The way you play is you have less than a second to decide whether a man you don’t know is a threat or not. If you identify a normal guy as a threat you could get called a bitch; if you identify a creep as a normal guy you could end up dead. This is fun, isn’t it? Now play it every day, with nearly every man you see, in nearly every situation you’re in, from the time puberty hits to … well, I turned 38 this week. Can someone tell me when I can stop playing?
[...]
Being a woman in this world means paying a certain price.
Page-Kirby’s thesis is the “murderer” variant of the Schroedinger’s rapist argument, so named and most famously articulated, (though doubtless not originated) by a writer calling herself Phaedra Starling.

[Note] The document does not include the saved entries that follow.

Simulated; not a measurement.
{"formula": "Ti2Ge", "space_group": "Pnma", "property": "pair of antisites", "of": {"defect": "Ge and Ti on each other's sites", "charge": 0}, "method": {"name": "r²SCAN supercell, relaxed in a fixed cell", "program": "dft", "known_error": "It wasn't checked against measurement; in our tests larger cells changed it by up to 0.52 eV, and may change it by more where the two atoms aren't neighbours or leave their sites."}, "notes": ["Two nearby atoms of unlike elements, from among Ge and Ti, were exchanged in an antiferromagnetic supercell of 48 atoms that repeats every 9.9 Å, and all atoms were relaxed in the fixed cell.", "An element's sites are numbered in the order in which the structure lists them."], "caution": "Some of these results are doubtful; see the notes after them.", "values": {"energy_to_exchange_two_nearby_atoms_eV": 2.54}, "structure": {"cell": {"a": 5.416, "b": 4.279, "c": 8.23}, "sites": [["Ti", "4c", 0.1069, 0.25, 0.1929], ["Ti", "4c", 0.1547, 0.25, 0.5379], ["Ge", "4c", 0.184, 0.25, 0.864]], "relaxed_in": "r²SCAN", "starting_structure": "a calculated one from the Open Quantum Materials Database"}, "ground_state": {"method": "r²SCAN", "program": "dft", "energy_above_hull_meV_per_atom": 68, "magnetic_order": "antiferromagnetic", "kind_of_order_is_decided_in_this_method": false}, "notes_on_the_results": {"notes": ["Those differ slightly, which adds to the error of any difference between the runs, and can by itself fail a check.", "The cheapest pair is Ge–Ti2 (2.72 Å), whose exchange takes 2.54 eV.", "The mean distance to the atoms that were nearest to each site goes from 2.75 to 2.79 Å with Ti on Ge's site (9 Ti and 1 Ge, which end at 2.61 to 3.15 Å) and from 2.78 to 2.82 Å with Ge on Ti2's site (6 Ti and 4 Ge, which end at 2.66 to 3.28 Å). Those atoms are each site's nearest before the swap, and needn't be so afterwards.", "The exchanged atoms' moments: Ti +0.6 μB, against −0.5 on its own site. Each is counted in a sphere whose size follows the atom's shortest bond, so part of a change can come from that. It has a net moment of 1.21 μB.", "A learned potential (PET-OMat) gave DFT its first guesses, and found no other low minimum by pushing the atoms around this pair, leaving aside any in which it goes back. Also relaxed: Ge–Ti2 (2.67 Å), 0.02 eV higher; Ge–Ti2 (2.69 Å), 0.23 eV higher; Ge–Ti1 (2.80 Å), 0.48 eV higher; Ge–Ti1 (2.70 Å), 0.63 eV higher; Ge–Ti2 (2.98 Å), 0.66 eV higher; Ge–Ti1 (2.74 Å), 0.87 eV higher. Part of that comparison is only on the relaxation's coarser k-points.", "The remaining notes are on the crystal's structure and ground state.", "The crystal lies 68 meV per atom above another structure of this formula, one from Alexandria in space group P-62m.", "The magnetic order is undecided, since the lowest states are too close to rank with confidence. DFT often gives a metal weak moments that the real one lacks, so this one's may not be real."]}, "run_times": {"this_property": ["The learned potential PET-OMat, relaxations of a supercell with an antisite pair (48 atoms, 7 defect positions): 34 s on 16 vCPUs (AMD EPYC).", "r²SCAN relaxation in a fixed cell, with its SCF unconverged, 3 runs (48 atoms, 3×3×3 k-mesh, spin-polarised): from 12 min to 77 min (3 steps) on 16 vCPUs, summing to 1.7 h.", "r²SCAN relaxation in a fixed cell, 3 runs (48 atoms, 3×3×3 k-mesh, spin-polarised): from 15 min (4 steps) to 96 min (6 steps) on 32 vCPUs, summing to 2.8 h.", "r²SCAN relaxation in a fixed cell, 2 runs (48 atoms, 3×3×3 k-mesh, spin-polarised): 18 min (6 steps) and 24 min (5 steps) on 16 vCPUs (AMD EPYC).", "r²SCAN single point, 14 runs (spin-polarised): from 32 s (12 atoms, 864 k-points) to 7.6 min (48 atoms, 6×6×6 k-mesh) on 16 vCPUs, summing to 38 min.", "r²SCAN single point (12 atoms, 108 k-points, spin-polarised): 64 s on 4 vCPUs (Intel Xeon).", "r²SCAN relaxation in a fixed cell, 3 runs (48 atoms, 3×3×3 k-mesh, spin-polarised): from 2.7 min (7 steps) to 3.5 min (6 steps) on 16 vCPUs (AMD EPYC), summing to 9.4 min.", "Together these used 141 vCPU-hours.", "Its runs, timed or not, include those on the perfect crystal."]}}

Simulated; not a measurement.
{"fragment": "CNH", "formula": "CHN", "face": "Ir(111)", "about": "Part of a network of reactions for the thermal atomic layer deposition of Ir on itself. The slab was cut from the crystal at rev-vdW-DF2's lattice (a = 3.859 Å), and is 11.1 Å thick, with its lowest 67% of atoms held. In rev-vdW-DF2's tests of this slab with Cl, CO and an adatom, a finer k-mesh than the energies' moved an energy of adsorption by up to 0.02 eV (1.0%), a wider cell (where the site was the same) by 0.05 eV (2.3%), and more held layers by 0.06 eV (2.9%), where the percentages are of those energies' mean size.", "method": "Plane-wave PAW DFT. rev-vdW-DF2 made the structures and vibrations, from starts that learned potentials proposed, and r²SCAN+rVV10, optB88-vdW and RPBE are single points on those structures. optB88-vdW is close kin to rev-vdW-DF2, so their agreement shows little, and RPBE has no dispersion, so it binds large fragments too weakly. A star marks what is adsorbed. Each fragment is alone in its cell on a clean face, where a film that grows is crowded and rough. Energies are electronic, with no zero-point energy unless they say so. The slab is Ir96, with its lowest 64 atoms held, in a cell of 1.03 nm² by 27.5 Å, with a dipole correction. Its k-mesh is 2×2 shifted for structures and 3×3 shifted for energies, which are extrapolated from a Gaussian smearing of 0.2 eV. Each energy had a search for lower electronic states. rev-vdW-DF2's also tested for a magnet, and the other methods have spin only where it found one. Free molecules and solids were relaxed in rev-vdW-DF2 too, in cells and meshes of their own, and each method has one cutoff for them and the slab. Atoms count as bonded within 1.22 times the sum of their covalent radii plus 0.1 Å, and hollows of different stacking aren't told apart.", "search": "The learned potential PET-MAD relaxed 40 starts, which were made by docking it at random sites. It then tried 16 changes to the lowest. Another learned potential relaxed 96 more starts. DFT relaxed 4 of the proposed structures.", "known_errors": ["Against 9 binding energies of H, O and small molecules on Ru, Rh and Ir, derived from measurements, the mean absolute error was 0.33 eV (29% of the mean size) in rev-vdW-DF2, 0.49 (43%) in r²SCAN+rVV10, 0.33 (29%) in optB88-vdW and 0.29 (25%) in RPBE. In rev-vdW-DF2, all of them were too strong. RPBE's error is mostly that of NH₃ and two alkanes, which it binds too weakly or not at all. In rev-vdW-DF2, 7 differences between them of over 0.2 eV (0.61 on average) were 25% off, and 100% had the right sign. So rev-vdW-DF2 missed our pass mark (0.2 eV and 25%, with differences under 50% off and 85% right in sign). Trends between faces are barely tested. No measured case had a halogen, a precursor or a large ligand, or was on Mo or a compound.", "A random 75 early fragments were searched again, about three times as hard and from another seed. In rev-vdW-DF2 that found a state over 0.1 eV lower (3% of a mean formation energy) in 6 of them, by at most 0.8 eV. The larger ones among them had had about 50 to 65 starts on PET-MAD, where later ones have 112."], "formation_energy_eV": {"reaction": "CH4(g) + NH3(g) → CNH* + 3 H2(g)", "rev-vdW-DF2": 1.47, "r²SCAN+rVV10": 1.61, "optB88-vdW": 1.41, "RPBE": 1.93, "range": "0.52 eV, 32% of their mean size (0.20 eV without RPBE)", "signs": "agree"}, "in_rev-vdW-DF2": {"bonded": "C to 1 Ir", "bonds_to_the_slab_Å": {"C1–Ir(s)": [1.86]}, "own_bonds_Å": {"C1–N2": 1.19, "N2–H3": 1.01}, "bader_charge_e": -0.03, "bader_charges_e": {"C1": 0.81, "N2": -1.33, "H3": 0.49}, "work_function_eV": {"clean": 5.75, "with_it": 4.96}, "d_band_centre_of_the_bonded_atoms_when_clean_eV": -2.13, "largest_move_of_a_slab_atom_Å": 0.21, "wavenumbers_cm-1": "59 65 99 382 408 447 533 1972 3621", "poses_and_their_eV_above_it_on_the_structures_mesh": [["C to 1 Ir", 0.0], ["C to 3 Ir; N to 1 Ir", 0.05], ["C to 3 Ir", 0.11], ["C to 3 Ir; N to 1 Ir", 0.12]], "structure_Å": "C1 0.00 0.00 2.07; N2 0.06 -0.04 3.26; H3 -0.41 0.28 4.09; Ir(s) 0.03 -0.02 0.21"}, "run_times": ["a search for a fragment's poses with the learned potential PET-MAD (99 atoms): 192 s on 16 vCPUs (AMD EPYC).", "relaxations with a learned potential, and not DFT (99 atoms): 11 s on one shared H100.", "rev-vdW-DF2 relaxation of a slab, 5 runs (96 to 99 atoms): 58 to 226 s each on 16 vCPUs (AMD EPYC).", "rev-vdW-DF2 single point on a slab, with a search for lower electronic states, 4 runs (96 to 99 atoms): 30 to 649 s each on 16 vCPUs (AMD EPYC).", "r²SCAN+rVV10 single point on a slab, with a search for lower electronic states, 2 runs (96 to 99 atoms): 206 to 349 s each on 16 vCPUs (AMD EPYC).", "optB88-vdW single point on a slab, with a search for lower electronic states, 2 runs (96 to 99 atoms): 52 to 89 s each on 16 vCPUs (AMD EPYC).", "RPBE single point on a slab, with a search for lower electronic states, 2 runs (96 to 99 atoms): 39 to 91 s each on 16 vCPUs (AMD EPYC).", "rev-vdW-DF2 force constants of an adsorbate by finite differences in the DFT code (99 atoms): 754 s on 16 vCPUs (AMD EPYC)."]}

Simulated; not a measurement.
{"formula": "Cu2FeI4", "space_group": "I-42m", "property": "refractive index and optical absorption", "method": {"name": "r²SCAN+U+rVV10 by independent particles, moved to HSE06's gap, without excitons, local fields, phonons or spin–orbit coupling", "program": "dft", "known_error": "We have no test on magnets, and in our tests on 54 other crystals with direct gaps over 1.2 eV, it missed the refractive index measured below the gap by 3% on average."}, "notes": ["In a magnet one shift for all transitions is crude, and those within an ion's own shell, which colour many such crystals, are missing. If p, d or f levels of I form a band edge, spin–orbit coupling mixes them, which can brighten a weak or forbidden transition, though not one that parity forbids, and can shrink the spread between polarisations.", "Spin–orbit coupling, which is left out, narrows the band gap by an estimated 0.10 eV, and may move the onsets by as much.", "The onsets share the error of HSE06's gap. In our tests on 44 magnetic insulators of 3d metals, HSE06 missed the measured gap, mostly an edge of absorption, by 0.7 eV on average, and was usually too wide.", "The remaining notes are on the crystal's structure and ground state.", "r²SCAN binds monovalent Cu in halides too weakly against divalent Cu and the metal, by 0.3 to 0.5 eV for each Cu atom in our tests against measurement. So it makes the real CuCl, CuBr and CuI unstable, and halides with less Cu too stable.", "In our tests on five chlorides and bromides, the gap in r²SCAN with a U was up to 1.5 eV too narrow.", "With spin–orbit coupling a gap in r²SCAN+U+rVV10 is usually too narrow, so it needn't be nearer the real one than the gap without.", "r²SCAN+U+rVV10 can choose the wrong magnetic order, or give one to a crystal that really has none."], "caution": "Some of these results are doubtful; see the notes after them.", "structure": {"cell": {"a": 5.995, "c": 11.991}, "sites": [["Cu", "4d", 0, 0.5, 0.25], ["Fe", "2a", 0, 0, 0], ["I", "8i", 0.2412, 0.2412, 0.3748]], "relaxed_in": "r²SCAN+U+rVV10 (U = 2.5 eV on Fe)", "starting_structure": "a calculated one, made by putting other elements into a structure from the Materials Project or the Crystallography Open Database and relaxing it with the learned potential PET-OMat"}, "values": {"refractive_index_at_long_wavelengths": 2.21, "electronic_permittivity": 4.89, "refractive_index_at_589_nm": 2.35, "refractive_index_at_589_nm_by_polarisation": {"across c": 2.34, "along c": 2.39}, "birefringence_at_long_wavelengths": 0.012, "birefringence_at_589_nm": 0.049, "abbe_number": null, "onset_of_direct_absorption_at_1_per_μm_eV": 2.53, "onset_above_band_gap_eV": 0.05, "onset_of_direct_absorption_at_10_per_μm_eV": 2.86, "direct_absorption_at_589_nm_per_μm": 0, "efficiency_of_an_ideal_solar_cell_0.5_μm_thick_by_direct_absorption_percent": 11.4}, "ground_state": {"method": "r²SCAN+U+rVV10", "program": "dft", "energy_above_hull_meV_per_atom": 30, "magnetic_order": "antiferromagnetic"}, "notes_on_the_results": {"notes": ["Every transition is moved up by 1.01 eV, which makes the least direct gap 2.48 eV, as in HSE06. That is also its band gap.", "The transition across r²SCAN+U+rVV10's least direct gap is weak: its Kane energy 2|p|²/m is 0.07 eV, as a mean over polarisations (0.09 across c and 0.02 along c). That is summed over the 2 transitions within about 0.03 eV of the lowest. The first transition at that point whose mean Kane energy is 1 eV or more lies 1.22 eV higher.", "Some polarisation reaches 1 per μm at 2.51 eV, and at 2.73 eV all of them do, a spread of 0.22 eV. By axis, it is first reached at 2.68 eV across c and 2.51 eV along c.", "Up to 9 eV, the mean ε₂, smoothed by 0.1 eV, has peaks of 2.4 at 3.0 eV, 1.5 at 3.9 eV, 4.6 at 6.1 eV and 9.2 at 8.4 eV.", "The mean index rises by 0.2057 from 656 to 486 nm, for an Abbe number of 6.6, which doesn't count, since the crystal absorbs at or near those wavelengths.", "Sunlight (AM1.5G) offers 6.4 mA/cm² above the band gap of 2.48 eV, of which a film 500 nm thick on a mirror, with no reflection at its front, absorbs 5.7. With only the radiative loss of a perfect absorber with that gap, a film's efficiency would be 11.4%.", "The order of its spins splits polarisations that the given structure makes alike, so the spread of the onsets is unsure, and the birefringence may owe something to that order."]}, "run_times": {"this_property": ["HSE06 single point with band energies (14 atoms, 25 k-points, bands at 5 k-points, spin-polarised): 82 s on 16 vCPUs (AMD EPYC).", "r²SCAN+U+rVV10 single point with independent-particle optics (14 atoms, 128 k-points, 64-point k-mesh for the optics, 208 bands, k·p interpolation between the k-points, spin-polarised): 2.7 min on 16 vCPUs (Intel Xeon).", "r²SCAN+U+rVV10 single point with independent-particle optics (14 atoms, 128 k-points, 1 k-point for the optics, 33 empty bands, spin-polarised): 2.0 min on 16 vCPUs (Intel Xeon).", "Together these used 98 vCPU-minutes."]}}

What Page-Kirby – like Starling before her – fails to mention is that being a man in this world means paying a price, in the form of being actually violently victimised far more often than women, particularly so in cases of violence by strangers. In Scotland, where I live, men and boys are more than seven times more likely to be murdered by strangers than are women and girls. In England and Wales men are five times more likely than women to be murdered by strangers In the United States, Males over the age of 15 were five times as likely as their female cohort to have been murdered during the seventies and eighties All these figures, both for men and for women, are dwarfed by the death rate from traffic accidents, yet nobody lives their lives in fear of Schroedinger’s Motor Car.
Instead of trying to persuade those many times more likely than they are to be violently victimised, how terribly oppressed they are by violence. Page-Kirby and Starling would do better to examine the mismatch between the fear they and other women feel, which I don’t doubt is real, and the freedom-from-violence privileged reality of most women’s lives.